Country heading towards turmoil .


                                              Mr Makwaia wa Kuhenga.

The heading under perspective today is likely to raise eyebrows:  How does the future of this country look like at the end of the tenure of office of President Kikwete who is in his second and last term? Is it going to be a smooth and peaceful transition or a prelude to turmoil?

A glance at the chronology of events in the recent past portrays quite an ugly and violent movie hitherto un-seen in this country and untypical to the culture of a people at peace with themselves.
Right now before me is a copy of The Citizen’s sister paper, Mwananchi, whose front page photo is sufficiently alarming, with the caption reading: Villagers armed with spears, bows and arrows pictured in front of a police station at Magumu, Mara, northern Tanzania, reportedly staging an “invasion” to retrieve from the police station a couple of murder suspects “so that they could kill them.”

That was sometimes in the last week of May. The media reported yet another incident around a goldmine at Tarime. There was reportedly a tussle between the police and one of the opposition political parties, actually a scuffle over custody of dead bodies.

Prime time TV news watchers were actually shocked to see coffins that had been dumped on the a roadside and others dumped outside some village huts.

These are just a couple of incidents that come to mind in the immediate past. Sometimes in the first quarter of this year, there were death reports of three persons in Arusha following a mass rally staged by an opposition party.

On face value, one may dismiss these incidents as isolated cases and quite normal in any country when translated in the language of “law and order”. But is this the Tanzania we have known over the years? How and why is a culture of violence and impunity gaining ground in this country?
At the political level, another movie has been unfolding.
The trailer is quite amusing. The talk in town is that of “snakes being ordered to shed off their skin” (kujivua gamba).

According to the national chairman of the ruling party, within the rank and file of the membership of the ruling party, there are a handful of individuals who have put the ruling party into disrepute for their unethical conduct. He had hence ordered them to “shed their skins” that is, remove themselves from the party.

“If you have caught someone red-handed committing adultery, how do you serve notice to that person to stop it?” one amused member of the ruling party told me the other day, bursting in a mischievous chuckle. He suggested that his party, CCM, should simply fire the culprits from the party altogether, if only to save itself from disintegrating.

EXERCISE A:
According to the article on Tanzania's future, in front of what place were the villagers armed with spears, bows and arrows pictured?
EXERCISE B:
Does each of these statements agree with the article on Tanzania's future? Answer yes or no for each and quote the words that decide it. (i) President Kikwete is in his first term of office. (ii) The reported scuffle at Tarime was over custody of dead bodies. (iii) The mass rally in Arusha was staged by the ruling party.
EXERCISE C:
Why, according to the article on Tanzania's future, did the national chairman of the ruling party order a handful of members to "shed their skins"? Explain in one to three sentences.

ENTRIES SUPPLIED:
Simulation summary

a shorted capacitor of tetragonal (P4mm) PbTiO3 (001) between Pt(001) electrodes, 17 cation planes thick, ending in PbO, fcc Pt strained to fit the film, abrupt single-domain model, with La in place of all the outermost cations at its top interface by LDA on r2SCAN+rVV10 geometries (remark: not checked against measurements; carriers spilled into the film in r2SCAN+rVV10, so barriers and fields reflect a pinned band edge, not the interface; a band edge is near the Fermi level in r2SCAN+rVV10, so carriers may spill into the film) → average electron barrier of the two contacts, poled up minus poled down -0.84 eV
a shorted capacitor of polar (Pca21) Hf0.5Zr0.5O2 (001) between Ti-ended TiN(111) electrodes, 8 cation planes thick, ordered alloy, rock-salt TiN strained to fit the film, abrupt single-domain model, polarization counted from cubic fluorite, with 1/2 O added for each outermost cation at its top interface by PBEsol on r2SCAN+rVV10 geometries (remark: not checked against measurements) → average electron barrier of the two contacts, poled up minus poled down 0.05 eV, energy difference between polarization states (up minus down) 0.17 J m⁻²
zero-bias junction of w-Al0.67Sc0.33N(0001) with Ti-terminated TiN(111) on both sides, 8 cation planes thick, ordered alloy with zigzag chains of the rarer cation, rock-salt TiN strained to fit the film, single domain, with 1/3 N added for each outermost cation at its top interface by TASK on r2SCAN+rVV10 geometries (remark: not checked against measurements; the electrode is strained by up to 5.6%; an interface reacted; carriers spilled into the film in r2SCAN+rVV10, so barriers and fields reflect a pinned band edge, not the interface) → average electron barrier of the two contacts, poled up minus poled down 0.51 eV
ferroelectric Pca2_1 Hf0.5Zr0.5O2(001) film sandwiched between Mo(110) electrodes under short-circuit conditions, 8 cation layers thick, ordered alloy, bcc Mo strained to match the film, abrupt single-domain model, polarization referenced to cubic fluorite, 1/2 N added per outermost cation at the top interface by r2SCAN+rVV10 (remark: not checked against measurements) → average electron barrier of the two contacts, poled up minus poled down 0.11 eV, energy difference between polarization states (up minus down) -0.20 J m⁻², top electrode (TE) bias at which neither polarisation direction is energetically favoured (first-order approximation) 0.18 V
ferroelectric Pca2_1 Hf0.5Zr0.5O2(001) film sandwiched between W(110) electrodes under short-circuit conditions, 8 cation planes thick, ordered alloy, bcc W strained to fit the film, single domain, polarization counted from cubic fluorite, with Si in place of all the outermost cations at its top interface by TASK on r2SCAN+rVV10 geometries (remark: not checked against measurements; an interface reacted) → average electron barrier of the two contacts, poled up minus poled down -0.54 eV
tetragonal P4mm PbTiO3(001) slab between two TiN(001) contacts held at the same potential, 16 cation planes thick, ending in TiO2 below and PbO above, rock-salt TiN strained to fit the film, abrupt single-domain model by TASK on r2SCAN+rVV10 geometries (remark: not checked against measurements; the electrode is strained by up to 8.1%; sensitive to the k-mesh; carriers spilled into the film in r2SCAN+rVV10, so barriers and fields reflect a pinned band edge, not the interface) → average electron barrier of the two contacts, poled up minus poled down 0.07 eV
tetragonal BaTiO3(001) film (space group P4mm) between two short-circuited RuO2-terminated SrRuO3(001) electrodes, 17 cation planes thick, ending in BaO, cubic perovskite SrRuO3 strained to fit the film, abrupt single-domain model, with Ca in place of all the outermost cations at its top interface by LDA on r2SCAN+rVV10 geometries (remark: not checked against measurements; sensitive to spin; a band edge may be pinned at the Fermi level; a band edge is near the Fermi level in r2SCAN+rVV10, so carriers may spill into the film) → average electron barrier of the two contacts, poled up minus poled down 0.05 eV
a shorted capacitor of wurtzite Al0.67Sc0.33N (0001) between Pt(111) electrodes, 8 cation planes thick, ordered alloy with zigzag chains of the rarer cation, fcc Pt strained to fit the film, single domain, with 1 N added for each outermost cation at its top interface by r2SCAN+rVV10 (remark: not checked against measurements; an interface reacted) → average electron barrier of the two contacts, poled up minus poled down -0.43 eV, energy difference between polarization states (up minus down) -1.37 J m⁻², top electrode (TE) bias at which neither polarisation direction is energetically favoured (first-order approximation) 0.65 V
short-circuited Al(111)/wurtzite Al0.67Sc0.33N(0001)/Al(111) capacitor, 8 cation planes thick, ordered alloy with zigzag chains of the rarer cation, fcc Al strained to fit the film, abrupt single-domain model, with 1/3 F added for each outermost cation at its top interface by RPBE on r2SCAN+rVV10 geometries (remark: not checked against measurements; an electrode reconstructed) → average electron barrier of the two contacts, poled up minus poled down -0.58 eV, energy difference between polarization states (up minus down) -0.06 J m⁻²
a shorted capacitor of tetragonal (P4mm) PbTiO3 (001) between RuO2-ended SrRuO3(001) electrodes, 17 cation planes thick, ending in PbO, cubic perovskite SrRuO3 strained to fit the film, abrupt single-domain model, with Sr in place of all the outermost cations at its top interface by RPBE on r2SCAN+rVV10 geometries (remark: not checked against measurements; carriers spilled into the film in r2SCAN+rVV10, so barriers and fields reflect a pinned band edge, not the interface; sensitive to spin; a band edge is near the Fermi level in r2SCAN+rVV10, so carriers may spill into the film) → average electron barrier of the two contacts, poled up minus poled down -0.38 eV
ferroelectric Pca2_1 Hf0.5Zr0.5O2(111) film sandwiched between Ru(0001) electrodes under short-circuit conditions, 6 cation planes thick, ordered alloy, hcp Ru strained to fit the film, abrupt single-domain model, polarization counted from cubic fluorite, with 1/2 O added for each outermost cation at its top interface by PBEsol on r2SCAN+rVV10 geometries (remark: not checked against measurements) → average electron barrier of the two contacts, poled up minus poled down -0.02 eV, energy difference between polarization states (up minus down) -0.51 J m⁻²
shorted capacitor of wurtzite Al0.67Sc0.33N (0001) on Pt(111) and under Al(111), 8 cation planes thick, ordered alloy with zigzag chains of the rarer cation, fcc Pt and fcc Al strained to fit the film, abrupt single-domain model by TASK on r2SCAN+rVV10 geometries (remark: not checked against measurements; an electrode reconstructed) → average electron barrier of the two contacts, poled up minus poled down -0.27 eV
short-circuited Mo(110)/wurtzite Al0.67Sc0.33N(0001)/Mo(110) capacitor, 8 cation planes thick, ordered alloy with zigzag chains of the rarer cation, bcc Mo strained to fit the film, abrupt single-domain model, with 2/3 N added for each outermost cation at its top interface by r2SCAN+rVV10 (remark: not checked against measurements; an electrode reconstructed) → average electron barrier of the two contacts, poled up minus poled down -0.22 eV, energy difference between polarization states (up minus down) -1.53 J m⁻², top electrode (TE) bias at which neither polarisation direction is energetically favoured (first-order approximation) 0.72 V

YOUR RESPONSE A:
A police station at Magumu, Mara, northern Tanzania.

YOUR RESPONSE B:
(i) No: "who is in his second and last term". (ii) Yes: "a scuffle over custody of dead bodies". (iii) No: "a mass rally staged by an opposition party".

YOUR RESPONSE C:
The chairman said that these individuals had brought the ruling party into disrepute through their unethical conduct. He had therefore ordered them to remove themselves from the party.